Task requirements – Copy nothing but the lines below running from the line containing "Q: What does DFT (PBEsol) give for GaAlBAs₃" through the line containing "Experimentally, unstrained InF3", both end lines included.

Data for this exercise –
When TaMoTiO6 [P-31c] (+3% uniaxial strain parallel to [11-20]) is calculated with HSE, the computed energy gap is 1.7 eV.
When C12H10Cl2ZnN2O4 [P-1] (-1.5% uniaxial strain along [100]) is calculated with rVV10 (remark: doubtful: the cell isn't fully relaxed), the computed minimum vertical band gap is 2.401 eV.
We ran GGA-PBEsol on Zn2Pb2Se3Te [P3m1] and found that its electron effective mass m* is 0.55 mₑ.
We ran r²SCAN on Ni2Pd3PtSi3 [Amm2] and found that its formation enthalpy is -0.7 eV atom⁻¹.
Q: What does r2SCAN+rVV10 give for Tl₂HgGeTe₄ [I4̄2m]?
A: The field gradient Vzz (Te) is 42.4 ×10²¹ V/m² and the field gradient's asymmetry (Te) is 0.74.

Q: What does r2SCAN meta-GGA give for Na3VO2S2 [Pbca]?
A: The electron mass (along b) is 13 m_e, the electron mass (along c) is 22 m_e and the electron mass (along a) is 24 m_e.

Q: What does r2SCAN+rVV10 shifted to the HSE06 gap give for Tl₂PbZrS₄ [C2/c]?
A: The refractive index at 589 nm (at 29° from c) is 3.37, the refractive index at 589 nm (at 10° from a) is 3.46 and the refractive index at 589 nm (along b) is 3.47.

Q: What does r2SCAN+rVV10 give for MnTaTe₄ [P2/m]?
A: The site moments (Mn) is 3.91 μB and the site moments (Ta) is 0.33 μB.

Q: What does r2SCAN+rVV10 give for CaZrSb [P4/nmm]?
A: The nearest neighbours (Zr–Sb) is 3.06 Å and the nearest neighbours (Ca–Sb) is 3.18 Å.

Q: What does r2SCAN meta-GGA give for Ti₄BBi₂ [I4/mcm]?
A: The quadrupole coupling size (B) is 1.15 MHz, the highest NQR line (B) is 0.574 MHz, the field gradient Vzz (Bi) is -15.5 ×10²¹ V/m², the field gradient's asymmetry (Bi) is 0.13, the quadrupole coupling size (Bi) is 159 MHz and the highest NQR line (Bi) is 26.4 MHz.

Q: What does r2SCAN+rVV10 give for Gd₂SiI₂ [P3̄m1]?
A: The band centre from the valence band top (filled shells, I 5p) is -3.33 eV.

Q: What does r2SCAN meta-GGA give for Hf₂Ni₁₂Si₇ [P3̄]?
A: The states at Fermi level with spin-orbit coupling is 0.51 per eV per atom and the cohesive energy with spin-orbit coupling is 5.36 eV/atom.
Simulation summary

| Formula | Theory | Remark | Result |
|---|---|---|---|
| melt-quenched amorphous Ge23Sb18Si18Se41 | r2SCAN+rVV10 | a learned potential made the glass; this method failed its lab check; its conductivities tend to be low | Allen–Feldman thermal conductivity κAF at T = 600 K 0.161 W/mK |
| melt-quenched amorphous As32Se68 | r2SCAN+rVV10 | a learned potential made the glass; this method failed its lab check; its conductivities tend to be low | Allen–Feldman thermal conductivity κAF at T = 100 K 0.135 W/mK; Allen–Feldman thermal conductivity κAF at T = 150 K 0.143 W/mK; Allen–Feldman thermal conductivity κAF at T = 200 K 0.147 W/mK; Allen–Feldman thermal conductivity κAF at T = 250 K 0.148 W/mK; Allen–Feldman thermal conductivity κAF at T = 400 K 0.151 W/mK; Allen–Feldman thermal conductivity κAF at T = 500 K 0.151 W/mK |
Compound & Symmetry & System & Functional & Result \\
\hline
PbCd5S2Se4 & Cm & -1.5% uniaxial strain along [010] & DFT-PBEsol & effective mass of electrons 0.20 m_e \\
alpha-aluminum orthophosphate & - & biaxial ε$_∥$ = -0.8%, (0001) plane & PBE0@PBE & calculated direct band gap 8.514 eV \\
SnGe & No. 156 & - & DFT-PBE & bulk modulus B 45 GPa \\
MoMnTaP$_3$ & No. 146 & - & SevenNet-0 (machine-learned potential) & G$_{VRH}$ 54.86 GPa; modulus of elasticity (Hill average) 147.9 GPa; single-crystal elastic constant C11 181.3 GPa; single-crystal elastic constant C12 117.0 GPa; single-crystal elastic constant C13 155.2 GPa; single-crystal elastic constant C33 358.6 GPa \\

First-principles data

kotulskite (PdTe) in P63/mmc, Bi substituting for Te, 1 in 16 by DFT-LDA → density of states within about 0.4 eV of the Fermi level 0.506 states/eV per atom
orthorhombic Ag₃GeS₄ in Pmn2₁, no. 31 by GAM → density of states within about 0.4 eV of the Fermi level 0.652 states/eV per atom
Simulation summary

LiPSe$_{2}$ in Cc / PBE / average distance d$_{avg}$ from P to the 3 nearest atoms 2.327 angstrom
AsP$_{3}$ in Cm / PBE+D3(BJ) / average distance d$_{avg}$ from P to the 3 nearest atoms 2.286 angstrom / average distance d$_{avg}$ from As to the 3 nearest atoms 2.369 angstrom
Calculated properties

When RbHgScSe₃ (C2/m) is calculated with r²SCAN+rVV10, the magnetic moment is 0.0 μB per atom. We ran r2SCAN on K₂ZnOS (Ima2) and found that its magnetic moment is 0.0 μB per atom.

## Ba2SnPbRh2Ge4 [#38]
BEEF-vdW results
formation energy: -0.49 eV/atom

## RbCuMnTeS [#20]
HSE06 results
remark: not the ground state
formation energy: -0.90 eV/atom

## ScNi2Pt3 intermetallic [#65]
PBEsol results
formation energy: -0.50 eV/atom

## Sr2AgPdNi8 intermetallic [#187]
r2SCAN results
formation energy: 0.00 eV/atom

## HfCu4Zn4 intermetallic [#139]
PBEsol results
formation energy: -0.08 eV/atom

## Ti5In6 [Immm]
PBEsol results
formation energy: -0.14 eV/atom

## magnesium mercury sulfide MgHg2S3 [#8]
LDA results
formation energy: -0.84 eV/atom

## Hf2Fe2Ir4CoNi3Ga4 [#42]
PBEsol results
formation energy: -0.47 eV/atom

## barium magnesium arsenide Ba2MgAs2 [#36]
r²SCAN+SOC results
remark: doubtful: it includes the strain energy of another functional's geometry
formation energy: -1.27 eV/atom

## Y4N2Te3 [C2/m]
r2SCAN results
formation energy: -1.82 eV/atom

## tantalum molybdenum rhenium sulfide TaMo3ReS10 [#8], sheet, 1 layer thick
rVV10 results
formation energy: -0.85 eV/atom

## tantalum aluminum nitride TaAlN2 [#156]
PET-OMat-S (machine-learned potential) results
formation energy: -0.98 eV/atom

## Ca2AgPdZn intermetallic [#15]
PET-OMat-S (machine-learned potential) results
formation energy: -0.49 eV/atom

## potassium bisulfide [#26]
PET-OMAD-S (machine-learned potential) results
formation energy: -0.75 eV/atom
lab value: KHS (R-3m): formation enthalpy -265.1 kJ/mol (298 K)

## Ca2Cu2AsSb [P-6m2]
r²SCAN+rVV10 results
formation energy: -0.84 eV/atom

## Ba2CdP2 [Cmc21]
PBEsol results
formation energy: -0.90 eV/atom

Task: estimate the DFT (PBEsol) result for ThRhP in F4̄3m (remark: doubtful).
Answer: relative permittivity εr (electronic contribution, averaged over directions) 20.05 and isotropically averaged refractive index n(λ → ∞) 4.477

Q: What does DFT (PBEsol) give for GaAlBAs₃ in Cm (remark: doubtful)?
A: The relative permittivity εr (electronic contribution, averaged over directions) is 11.86 and the isotropically averaged refractive index n(λ → ∞) is 3.443.

Q: What does DFT (PBEsol) give for InF3 in Pm-3m (on the lattice of ScF3)?
A: The relative permittivity εr (electronic contribution, averaged over directions) is 2.100, the isotropically averaged refractive index n(λ → ∞) is 1.449 and the birefringence (ne − no) is 0.000.
Experimentally, unstrained InF3 (R-3c) has a refractive index of 1.453 (at 589 nm, only one index listed).

Q: What does AK13 give for Au₂SiSe₃ in Cc?
A: The relative permittivity εr (electronic contribution, averaged over directions) is 9.189 and the isotropically averaged refractive index n(λ → ∞) is 3.031.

First-principles data

1. SrSnSi3O9 [No. 188]: r²SCAN single-crystal elastic constant C11 184 GPa, single-crystal elastic constant C12 72.9 GPa, single-crystal elastic constant C13 88.3 GPa, single-crystal elastic constant C33 219 GPa, single-crystal elastic constant C44 53.9 GPa
2. Rb3SmP2S8 [No. 4]: r2SCAN+rVV10 and r2SCAN single-crystal elastic constant C46 1.8 GPa
3. Zn3(BO3)(PO4) [Cm]: r²SCAN single-crystal elastic constant C46 11.0 GPa
4. Mn4P6ON12 [I-43m]: r2SCAN and HSE06 single-crystal elastic constant C11 232 GPa, single-crystal elastic constant C12 122 GPa, single-crystal elastic constant C44 90.2 GPa
5. Cu2CdSiS4 [No. 121]: r²SCAN single-crystal elastic constant C11 112 GPa, single-crystal elastic constant C12 73.6 GPa, single-crystal elastic constant C13 67.2 GPa, single-crystal elastic constant C33 99.7 GPa, single-crystal elastic constant C44 41.8 GPa, single-crystal elastic constant C66 44.9 GPa
6. CrW2Se2S4 [No. 160]: PBEsol+U single-crystal elastic constant C11 120 GPa, single-crystal elastic constant C12 1.2 GPa, single-crystal elastic constant C13 4.1 GPa, single-crystal elastic constant C22 107 GPa, single-crystal elastic constant C23 3.5 GPa, single-crystal elastic constant C33 19.0 GPa
7. Mn2TiO4 [P4322]: r2SCAN+U and HSE06 single-crystal elastic constant C11 243 GPa, single-crystal elastic constant C12 101 GPa, single-crystal elastic constant C13 131 GPa, single-crystal elastic constant C33 192 GPa, single-crystal elastic constant C44 73.9 GPa, single-crystal elastic constant C66 37.6 GPa
8. ZnBe3Te4 [P-43m]: r²SCAN single-crystal elastic constant C11 92.0 GPa, single-crystal elastic constant C12 39.2 GPa, single-crystal elastic constant C44 45.5 GPa
9. Zr2Pd2InBi [No. 122]: r²SCAN single-crystal elastic constant C11 180 GPa, single-crystal elastic constant C12 88.5 GPa, single-crystal elastic constant C13 87.4 GPa, single-crystal elastic constant C33 175 GPa, single-crystal elastic constant C44 58.4 GPa, single-crystal elastic constant C66 57.8 GPa
10. Ca2MgP2 [Cmc21]: r²SCAN single-crystal elastic constant C44 34.7 GPa, single-crystal elastic constant C55 44.1 GPa, single-crystal elastic constant C66 39.7 GPa
11. stannite Cu2ZnGeS4: r²SCAN single-crystal elastic constant C11 114 GPa, single-crystal elastic constant C12 69.5 GPa, single-crystal elastic constant C13 68.2 GPa, single-crystal elastic constant C33 114 GPa, single-crystal elastic constant C44 51.4 GPa, single-crystal elastic constant C66 51.5 GPa
12. LiP5 [No. 33]: r²SCAN single-crystal elastic constant C11 85.5 GPa, single-crystal elastic constant C12 19.8 GPa, single-crystal elastic constant C13 16.6 GPa, single-crystal elastic constant C22 56.1 GPa, single-crystal elastic constant C23 9.5 GPa, single-crystal elastic constant C33 144 GPa
13. Li10B14O25Cl2 [No. 196]: r²SCAN single-crystal elastic constant C11 200 GPa, single-crystal elastic constant C12 60.4 GPa, single-crystal elastic constant C44 89.4 GPa
14. BaAgAuGeSe4 [No. 5]: r2SCAN+rVV10 and r2SCAN single-crystal elastic constant C46 -4.1 GPa
15. Cu2GaBS4 [No. 82]: r²SCAN single-crystal elastic constant C16 -1.0 GPa
16. Ba2MoO5 [No. 33]: r²SCAN single-crystal elastic constant C44 43.5 GPa, single-crystal elastic constant C55 31.5 GPa, single-crystal elastic constant C66 45.7 GPa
Simulation summary

Ca2Bi2O7 (space group Imma), electrons by r²SCAN + spin-orbit coupling (remark: The undoped crystal's own electrons and holes change the coefficient by 10 μV/K or more up to 10¹⁸ per cm³ at 900 K, and the second set's often at heavier doping and lower temperature too. Those values hang on the gap, and on giving electrons and holes the same relaxation time. r2SCAN usually makes a gap too narrow. HSE06 gives these bands a gap of 1.93 eV) => thermopower at 600 K for a doping level of 1e+18 cm⁻³ -430 uV/K, thermopower at 600 K for a doping level of 1e+19 cm⁻³ -238 uV/K, thermopower at 600 K for a doping level of 1e+20 cm⁻³ -86 uV/K
Ag2In2TeS3 (space group C2, no. 5) by r²SCAN and r²SCAN+rVV10 => high-frequency relative permittivity 7.42, ionic dielectric constant 3.09, refractive index n 2.72, birefringence 0.062, sub-bandgap reflectance 0.214, high-frequency polarizability α_∞ 34.1 Å³ per formula unit
ScTeS (space group Cmcm, no. 63) by PBEsol + spin-orbit coupling => (1/ρ)(dρ/dT) at room temperature 0.37 % per K, resistivity ρ at T = 77 K 3.7 μΩ·cm, 8 nm wire resistivity at room temperature along the best of three axes 11 μΩ·cm, current-weighted carrier mean free path ℓ (300 K) 8.8 nm, Drude momentum relaxation time at room temperature 13 fs, electronic thermal conductivity LσT at room temperature (Wiedemann–Franz) 31 W m-1 K-1
LiSr3Be3(BO3)3F4 (space group R3m, no. 160), absolute temperature 300 K by DFT-r2SCAN => median free path ℓ of the phonons that carry heat 8.3 nm, median group speed of heat-conducting phonon modes 2.7 km s⁻¹, thermal-conductivity-weighted median phonon lifetime 2.9 ps
Sc2(SeO3)2(SeO4) (space group P21/c) by DFT-r2SCAN (remark: without LO-TO splitting) => top zone-centre optical mode 961 1/cm
ordered In0.875Al0.125P (space group F-43m, no. 216) by r²SCAN+rVV10 and r²SCAN => longitudinal piezoelectric e constant maximised over direction 0.05 C/m2, maximum longitudinal piezoelectric coefficient d_33* 0.5 pC/N, largest shear component of the piezoelectric strain tensor 0.9 pC/N, magnitude of the hydrostatic piezoelectric coefficient d_h 0.0 pC/N, maximum longitudinal piezoelectric voltage coefficient g_33* 5.0 mV m/N, maximum thickness-mode electromechanical coupling coefficient k_t² 0.0 %
W3MoSe4S4 (space group P3m1) by r²SCAN + spin-orbit coupling (remark: The undoped crystal's own electrons and holes change the coefficient by 10 μV/K or more up to 10¹⁹ per cm³ at 900 K, and the second set's often at heavier doping and lower temperature too. Those values hang on the gap, and on giving electrons and holes the same relaxation time. r2SCAN usually makes a gap too narrow. HSE06 gives these bands a gap of 0.96 eV) => undoped Seebeck coefficient at 600 K in the density-of-states scattering model 41 uV/K, undoped Seebeck coefficient at 900 K in the density-of-states scattering model -19 uV/K
Zn5SeS4 (space group P3m1, no. 156) by DFT-r2SCAN => strongest infrared line wavenumber 267 1/cm, intensity of the strongest infrared line 1026 km/mol, sum of IR intensities 2495 km/mol, frequency of the highest polar LO mode 340 1/cm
Calculated properties

When monoclinic Zn4SSeTe2 [Cm, no. 8] is calculated with r²SCAN, the electron effective mass is 0.15 m_e. We ran HISS+SOC on AgAsO<sub>3</sub> [#12] and found that its electron effective mass is 0.35 m_e. We ran GGA-PBEsol on Sc<sub>2</sub>H<sub>2</sub>O<sub>2</sub>SeS [#6] and found that its electron effective mass is 1.80 m_e. We ran HSE on Cd<sub>2</sub>HgZnTe<sub>4</sub> [#6] and found that its electron effective mass is 0.08 m_e. When CsCd2BO3Cl2 [R32] is calculated with GGA-PBEsol, the electron effective mass is 0.52 m_e. When PoGa<sub>2</sub>Te<sub>4</sub> [#87] is calculated with DFT-LDA, the electron effective mass is 0.16 m_e. When ordered Al<sub>0.2</sub>Ga<sub>0.8</sub>N [#87] is calculated with GGA-PBEsol (remark: doubtful), the electron effective mass is 0.26 m_e. When Ba2AuAs [R3m] is calculated with HSE, the electron effective mass is 0.40 m_e. When Cd5ZnTe4Se2 [Cm] is calculated with DFT-LDA, the electron effective mass is 0.04 m_e. We ran PBEsol+D3(BJ) on SrMg<sub>2</sub>Sb<sub>2</sub>O<sub>8</sub> [#148] and found that its electron effective mass is 0.33 m_e. We ran r²SCAN on B<sub>5</sub>N<sub>2</sub>P<sub>2</sub>As [#119] and found that its electron effective mass is 0.29 m_e. We ran HSE12s on RbLiI2O6 [Pm] and found that its electron effective mass is 0.74 m_e. We ran TASK on Ca3Se2Te [P-3m1] and found that its electron effective mass is 0.40 m_e. When Cs2Rb4OTe2 [C2/m] is calculated with r2SCAN+D3(BJ)-ATM, the electron effective mass is 0.32 m_e. We ran TASK on Cd<sub>2</sub>Si<sub>2</sub>P<sub>3</sub>As [#5] and found that its electron effective mass is 0.35 m_e. We ran HSE06+D3(BJ) on TiSn2S5Se [P3m1] and found that its electron effective mass is 0.72 m_e. When Pb<sub>3</sub>HgS<sub>2</sub>Se<sub>2</sub> [#160] is calculated with r²SCAN, the electron effective mass is 0.24 m_e. When KRbMg3GeP4 [P2] is calculated with GGA-PBEsol, the electron effective mass is 0.42 m_e. We ran r²SCAN on Mg<sub>3</sub>ZnSi<sub>2</sub>O<sub>8</sub> [#166] and found that its electron effective mass is 0.37 m_e. When CaAg<sub>2</sub>Se<sub>2</sub> [#164] is calculated with r²SCAN, the electron effective mass is 0.14 m_e. When Sn2PtSe6 [P-31m] is calculated with rev-vdW-DF2, the electron effective mass is 0.12 m_e. When Mg2CdZn2S5 [I-4m2] is calculated with GGA-PBEsol, the electron effective mass is 0.20 m_e. We ran r²SCAN on Na2AuH5 [I4mm] and found that its electron effective mass is 0.45 m_e. We ran EV93 on HfZrSn<sub>2</sub>O<sub>8</sub> [#71] and found that its electron effective mass is 0.40 m_e.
BEEF-vdW gives W3ZrS8 (P-6m2) (on the lattice of W3VS8) a density of states within about 0.4 eV of the Fermi level of 0.148 states/eV per atom.

PBEsol gives HfZrO2Se2 (Pmm2) (pressure: 8 GPa) (remark: doubtful) a mean electronic relative permittivity of 11.24 and a long-wavelength refractive index (mean over directions) of 3.353.

PBEsol predicts that Ni3Si4 (C2/m) (biaxially strained by -1.2% in the (010) plane) (remark: doubtful: the k-mesh, or the interpolation on it, may be too coarse) has a density of states within about 0.2 eV of the Fermi level of 0.326 states/eV per atom.

DD-RSH-CAM gives calcium orthogermanate (Ama2) (in the unit cell of Sr2GeO4) a calculated smallest direct gap of 6.283 eV.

Computed values

SrGa₄O₇ (C2/c), -0.8% uniaxial strain along [001] by GGA-PBEsol → calculated minimum direct energy gap 2.555 eV
InAl2GaAs2Sb2 (Pm) by QSGW → calculated minimum direct energy gap 1.134 eV
Cs₂SnCl₂I₂ (I4/mmm) by LDA → calculated minimum direct energy gap 1.440 eV [experiment: optical gap = 2.62 eV]
Mg₄Zn₂S₃Se₃ (P3m1), on the lattice of Cd4Zn2S3Se3 by r²SCAN → calculated minimum direct energy gap 2.301 eV
Mo₃S₅Te (P31m) by rSCAN → calculated minimum direct energy gap 0.801 eV
silicon disulfide (P4₂/nmc), on the lattice of GeS2 by LDA → calculated minimum direct energy gap 1.696 eV
RbTlS5 (Cm) by DD-PBE0 → calculated minimum direct energy gap 3.158 eV
Li₄AgAu₃S₄ (C2/m) by r²SCAN → calculated minimum direct energy gap 1.752 eV
MgZn4S4Te (R3m) by HSE → calculated minimum direct energy gap 1.254 eV
CuGa₃As₂Se₂ (P4̄m2), at 1.5 GPa by r²SCAN → calculated minimum direct energy gap 0.408 eV
HgGa₄P₄Se (R3m), on the lattice of HgGa4As4Se by GW (G0W0 from r2SCAN) (remark: doubtful: the k-mesh, or the interpolation on it, may be too coarse) → calculated minimum direct energy gap 1.023 eV
GaAl₂As₃ (C222), on the lattice of GaAl2P3 by r²SCAN → calculated minimum direct energy gap 1.647 eV
GePb₂Te₃ (P3̄m1) by r2SCAN0 → calculated minimum direct energy gap 1.707 eV
HfTi2C3 (P3m1) by DD-RSH-CAM → calculated minimum direct energy gap 0.958 eV
Ag₂InAlS₂Se₂ (P1) by r2SCAN50 → calculated minimum direct energy gap 4.605 eV
HfPtSi (F-43m) by HSE → calculated minimum direct energy gap 2.727 eV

BiGaMg₂O₆ in #146 by r²SCAN → calculated energy band gap 1.83 eV
ScInS2 in R3m, -2.4% biaxial strain in the (0001) plane by r²SCAN → calculated energy band gap 0.40 eV
MgCdSi2P4 in I-4 by HSE06 → calculated energy band gap 2.11 eV
Ir₂Sc₃Hf in #42, with the lattice vectors of HfSc₃Co₂ by HSE06 → calculated energy band gap 0.00 eV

{"formula": "lone Si in polar HfO2 at Δμ(O) = −2 eV", "xc": "VASP (PBEsol, Makov-Payne)", "trap depth Et for the first electron [eV]": 0.409, "E_opt of the first trapped electron [eV]": 2.01, "effective correlation energy U_eff [eV]": -0.104, "binding energy [eV]": 0.000}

Calculated properties

We ran r2SCAN on a (100)-oriented surface of cadmium iridium oxide CdIr3O8 [Cmmm] and found that its γ_surf is 0.97 J/m^2.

Simulation summary

a-InGaZnO₄, Ga atom (bonded to 4 O; 3.96 Å from the defect) at an O vacancy (charge +2; the missing O was bonded to 1 In, 1 Ga and 2 Zn; nearest metals Ga at 2.0 Å, Zn at 2.1 Å, Zn at 2.2 Å, In at 2.4 Å and Ga at 3.5 Å) by r²SCAN (remark: such values missed their lab check; a learned potential made the glass) -> ⁷¹Ga quadrupolar coupling constant C_Q -13.3 MHz, quadrupole asymmetry parameter η 0.60
CHCHCCCH on the Ni/Si-terminated (111) surface of NiSi by rev-vdW-DF2 -> shortest C-Si distance (adsorbate C, surface Si) 1.89 Å, shortest C-Ni distance (adsorbate C, surface Ni) 2.05 Å, maximum C–H bond distance in the adsorbate 1.10 Å, d_max(C-C) within the adsorbate 1.51 Å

Reply to the exercise –
Q: What does DFT (PBEsol) give for GaAlBAs₃ in Cm (remark: doubtful)?
A: The relative permittivity εr (electronic contribution, averaged over directions) is 11.86 and the isotropically averaged refractive index n(λ → ∞) is 3.443.

Q: What does DFT (PBEsol) give for InF3 in Pm-3m (on the lattice of ScF3)?
A: The relative permittivity εr (electronic contribution, averaged over directions) is 2.100, the isotropically averaged refractive index n(λ → ∞) is 1.449 and the birefringence (ne − no) is 0.000.
Experimentally, unstrained InF3 (R-3c) has a refractive index of 1.453 (at 589 nm, only one index listed).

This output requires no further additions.